My first company, Savera Systems Incorporated, had stellar advisers. One of them, Jeff Ullman told us the following: “Whatever you measure, you improve that metric”. I observed that to be correct. It is our tendency to improve whatever we measure. But, it is not the complete story.

Let us say your CEO laid out the vision for the company: “becoming a leader in the online sales of hair tonic”. The goal could be “increase the sales by 100% in North America”. Now that we measure the sales, do they automatically increase? Unfortunately no.

There were a series of tests conducted by education psychologists in 2005. In some cases, they paid students money for getting good grades. In some cases, instead of grades, they measured the number of days absent, number of assignments turned in, number of books read etc. What they realized was that there was no effect on the grades when they paid for the grades. But, there was positive correlation when they paid for attending classes and reading books.
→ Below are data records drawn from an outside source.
| formula | symmetry | system | method | remark | result | lab value |
|---|---|---|---|---|---|---|
| EuHg$_3$ | - | (0001)-cut slab, around 8 angstroms thick, outermost europium swapped out for lanthanum | PBEsol | - | mean distance to the nearest neighbour 3.153 Å; height between the outermost atoms 5.244 Å; distance from a replaced site to the nearest atom of the rest of the film 3.190 Å | - |
| rhombohedral gold (Au) | R$\bar{3}$m, no. 166 | (0001) surface, film thickness 7.1 Å | EAM (force field) | - | surface energy 0.79 J/m² | Au (Fm-3m): mean surface energy = 1.4 J/m² (solid-vapor) |
| trigonal CI$_2$Y$_2$ | P$\bar{3}$m1, no. 164 | V$_\text{Y}^{0}$, 45-atom supercell, referenced to the pure elements | LDA | doubtful: it includes the strain energy of another functional's geometry | formation energy 6.72 eV | - |
| tetragonal Ga$_2$In$_2$Mg | P4/mbm, no. 127 | Hg$_\text{In}$, site fraction 1/12 | AM05 | - | density of states within about 0.4 eV of the Fermi level 0.438 states/eV per atom | - |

When we measure people on what they control , that has a positive impact. When we measure on what they can’t control, there was no impact. Attending classes is something that the students controlled; getting grades was not something they controlled. So, we convert what we want to measure to proxy metrics.

So, let us say that we measure what they can control using these proxy metrics. Surely that helps our cause, right?

In the last few years, we realized that measuring the company performance without regarding the constraints (legal and ethical) had lead to long term damage to the companies and the world. Suppose we pay students for grades, what prevents them from cheating? Unless we impose the constraints, the metrics will become meaningless.

Let us say that we impose the proper constraints, will it be sufficient? Again, no. The problem is that sometimes by the time we got the measurements, it is already late. For example, let us say that we are measuring the sales performance to increase the revenue. By the time we measure the performance, we lose the ability to control the outcome. There is no chance for course correction.

So, what we do is to measure the leading indicators. These indicators portend what is going to come. For example, building permits for new construction is a leading indicator for the economy. In contrast, average prime rate is a lagging indicator. The indicators that move with the main metric are called coincident indicators, which we don’t have to bother about now.

The issue with leading indicators is that they are not always good indicators. They are often not well-defined; their correlation with the main indicator is not well-understood; there is a chance that the correlation could vary. Still, with all uncertainty, leading indicators offer better chance of reaching our goals than coincidental indicators.

We are not done yet. Suppose we are measuring the school performance by attendance. The principal incentivizes the students for attending school. Then, even the people who are not interested in school attend it. In fact, it may be possible that they disrupt the school so much that the school performance may go down.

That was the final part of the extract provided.